Answer: (i) \(\frac{3\sqrt{3}}{2}\)

(ii) \(6\)

We have \(x=2\sin 2t\) and \(y=3\cos 2t\).

Differentiate with respect to \(t\): \(\frac{dx}{dt}=4\cos 2t\) and \(\frac{dy}{dt}=-6\sin 2t\).

So

\(\frac{dy}{dx}=\frac{\frac{dy}{dt}}{\frac{dx}{dt}}=\frac{-6\sin 2t}{4\cos 2t}=-\frac{3}{2}\tan 2t\).

At \(t=\frac{\pi}{3}\), we have \(2t=\frac{2\pi}{3}\) and \(\tan\left(\frac{2\pi}{3}\right)=-\sqrt{3}\). Hence

\(\frac{dy}{dx}=-\frac{3}{2}(-\sqrt{3})=\frac{3\sqrt{3}}{2}\).

For the second derivative, differentiate \(\frac{dy}{dx}=-\frac{3}{2}\tan 2t\) with respect to \(t\):

\(\frac{d}{dt}\left(\frac{dy}{dx}\right)=-\frac{3}{2}\cdot 2\sec^2 2t=-3\sec^2 2t\).

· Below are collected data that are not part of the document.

Q: What does RPBE on rescaled rev-vdW-DF2 geometries give for Pt in place of one Si atom 0.6 Å below the Si-terminated hexagonal MoSi2(10-11) surface (remark: the same calculation in rev-vdW-DF2 missed its lab check on pure metals)?
A: The substitution energy of Pt for Si relative to bulk Pt and bulk Si is 0.15 eV and the energy of the impurity at this site relative to the same kind of site 4.5 Å deep (negative means more stable here) is -1.11 eV.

## Mo3Rh (space group Pm-3n, No. 223)
DFT-r2SCAN results
ρ_calc: 10.67 g/cc
formation energy ΔEcp relative to the most competing phases: 111 meV/atom
cohesive energy per atom: 5.57 eV atom⁻¹
DOS at EF: 1.31 per eV per atom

DFT results

| Compound | Space group | Case | Method | Remark | Result | experimental value |
|---|---|---|---|---|---|---|
| AtCl₃ | Cmc2₁ | - | HSE06+D3(BJ) | doubtful: it relaxed to a cell whose proportions differ from the given one's by over 8% | shear modulus (Hill average) 4.04 GPa; Young's modulus (Hill average) 10.97 GPa; Poisson's ratio (Hill average) 0.356 | - |
| Pb₇S₂Se₃Te₂ | P-1 | I atom occupying a Se lattice site (site 1 of 2), on 1 of 6 sublattice sites | SCAN | doubtful: it includes the strain energy of another functional's geometry | substitution energy 0.57 eV | - |
| TiPd₂Au₄ | C2/m | Mo atom occupying a Ti lattice site, on 1 of 4 sublattice sites | optB88-vdW | - | density of states within about 0.4 eV of the Fermi level 0.499 states/eV per atom | - |
| TaIr₂ (0 1 0) | Cmmm | film thickness 12.0 Å | SCAN+rVV10 | - | density of states within about 0.2 eV of the Fermi level 0.597 states/eV per atom | - |
| Ca₃Ir₂Zn₃ (0 0 1) | Cmcm | film thickness 22.2 Å | MGGAC | - | work function 3.85 eV | - |
| L12 ZrRh₃ | Pm-3m | Hf atom occupying a Zr lattice site, on 1 of 8 sublattice sites | AM05 | - | density of states within about 0.4 eV of the Fermi level 0.948 states/eV per atom | - |
| La₂Pt₄Al₃Sn | P-4m2 | - | BEEF-vdW | - | density of states within about 0.4 eV of the Fermi level 0.591 states/eV per atom | - |
| RhGaSb | F-43m | Al atom occupying a Sb lattice site, on 1 of 8 sublattice sites | r2SCAN | - | lattice constant a 6.097 Å; mean distance from the doped site to its 4 nearest neighbours 2.592 Å; change in volume per atom -1.382 % | - |
| LaCoSb₂ | P4/nmm | - | HSE03 | - | calculated band gap 0.00 eV | - |
| NbSi₄C₅ | I-4m2 | - | r2SCAN | - | lattice constant a 3.125 Å; lattice constant c 22.79 Å | - |
| Sr₂GdO₄ (1 0 0) | Pbam | film thickness 15.3 Å | SevenNet-0 (machine-learned potential) | - | surface energy 0.96 J/m² | - |
| KEuPdO₃ (1 0 0) | C2/m | film thickness 6.3 Å | r2SCAN | - | ionization potential 3.18 eV | - |
| Hf₂Ge | P-62m | - | HSE06 | - | density of states within about 0.4 eV of the Fermi level 0.351 states/eV per atom | - |
| BaPd₂Al₅ (1 0 0) | Immm | film thickness 10.4 Å | r2SCAN | - | work function 3.85 eV | - |
| Y₅Bi₄Se (1 0 0) | I4/m | film thickness 19.4 Å | HISS | - | calculated band gap 0.00 eV | - |
| wolframite-type scandium niobate | P2/c | Ir atom occupying a Sc lattice site, on 1 of 8 sublattice sites | r2SCAN | - | substitution energy 8.72 eV | - |
| scheelite-type barium tungstate | - | - | r2SCAN | - | lattice constant a 5.653 Å; lattice constant c 12.66 Å | a = 5.63, c = 12.73 Å (H0_4 type) |
| NaLi₂InF₆ | R3 | - | HSE06 | - | calculated widest gap near the Fermi level 7.750 eV; calculated gap between filled and empty levels 7.750 eV | - |
| Pb₇S₅Se₂ | C2/m | Au atom occupying a Pb lattice site (site 4 of 4), on 1 of 21 sublattice sites | PET-MAD-S 1.6 (machine-learned potential) | - | substitution energy 1.72 eV | - |
| WSe₆ICl₆ | P-1 | - | rVV10 | - | density of states within about 0.4 eV of the Fermi level 0.559 states/eV per atom | - |
| La₂Co₃RuGe₄ | P-4m2 | neutral vacant Co site (site 2 of 3), 30-atom cell, chemical potentials of the pure elements | optPBE-vdW | doubtful: it includes the strain energy of another functional's geometry | formation energy 0.66 eV | - |
| Na3InCl6 | P-31c | neutral Na vacancy (site 2 of 2), 40-atom cell | r2SCAN | doubtful: a label or description may not fit the structure that was computed | mean outward shift of the defect site's first shell of neighbours 0.013 Å | - |
| Hf₄In₂BN | P-3m1 | - | PBEsol | - | lowest optical phonon at the zone centre (negative if imaginary) 46.92 cm⁻¹ | - |
| Ru₂AlSi (1 1 0) | P4/mmm | film thickness 8.3 Å | PBEsol | - | work function 4.86 eV | - |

Computed values

Q: What does scalar-relativistic LDA give for an isolated pair of neutral Se and Ir atoms (lowest electronic state found, relative to the separate atoms) (remark: not checked against measurements; lacks spin-orbit coupling, which matters here)?
A: The interaction potential at an internuclear distance of 1.8 Å is -2.926 eV and the interaction potential at an internuclear distance of 2 Å is -5.172 eV.

Task: estimate the BEEF-vdW on rev-vdW-DF2 geometries result for an ordered monolayer of the silanetriol C6H8O3Si (O-H* + R-Si(OH)3 → O-Si(OH)2R* + H2O, R = phenyl) on α-SiO2(0001) (quartz) bearing 9.7 geminal Si-OH groups per nm² (Γ = 4.87 molecules nm⁻², 2/cell) (remark: this kind of calculation missed its lab check; such changes were mostly too negative; the silanes aren't cross-linked; includes a rearrangement of the surface).
Answer: work function change upon coating (vacuum level shift, no band bending) -1.85 eV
Calculated properties

crystal & case & theory & remark & shortest bond length between an Zn atom of the adsorbate and an Mo atom of the surface [Å] \\
\hline
ZnEt2 adsorbed on Mo(110), with half a layer of O in threefold hollows (2×1) & coverage 0.89 × 10¹⁴ cm⁻², molecular state & rev-vdW-DF2 & at best metastable, as a reacted form is lower in r2SCAN+rVV10 & 2.73 \\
Calculated properties

β-carborundum, C-site Ca
functional: HSE06 hybrid DFT
d_NN(Ca–Si) at q = +1: 2.44 Å
off-center displacement of Ca (charge state +1): 0.95 Å
d_NN(Ca–Si) at q = 0: 2.45 Å
off-center displacement of Ca (charge state 0): 0.93 Å

GeSi3 (space group P-4m2), Ge-site Ca, an ordered alloy
functional: r2SCAN meta-GGA
remark: this charge state isn't settled
d_NN(Ca–Si) at q = +1: 2.84 Å
off-center displacement of Ca (charge state +1): 1.05 Å
d_NN(Ca–Si) at q = -1: 2.84 Å
off-center displacement of Ca (charge state -1): 1.01 Å
d_NN(Ca–Si) at q = -2: 2.83 Å
off-center displacement of Ca (charge state -2): 1.02 Å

Also, \(\frac{dt}{dx}=\frac{1}{dx/dt}=\frac{1}{4\cos 2t}=\frac{1}{4}\sec 2t\).

Therefore

\(\frac{d^2y}{dx^2}=\frac{d}{dt}\left(\frac{dy}{dx}\right)\frac{dt}{dx}=-3\sec^2 2t\cdot \frac{1}{4}\sec 2t=-\frac{3}{4}\sec^3 2t\).

When \(t=\frac{\pi}{3}\), \(\cos\left(\frac{2\pi}{3}\right)=-\frac{1}{2}\), so \(\sec\left(\frac{2\pi}{3}\right)=-2\). Thus

\(\frac{d^2y}{dx^2}=-\frac{3}{4}(-2)^3=6\).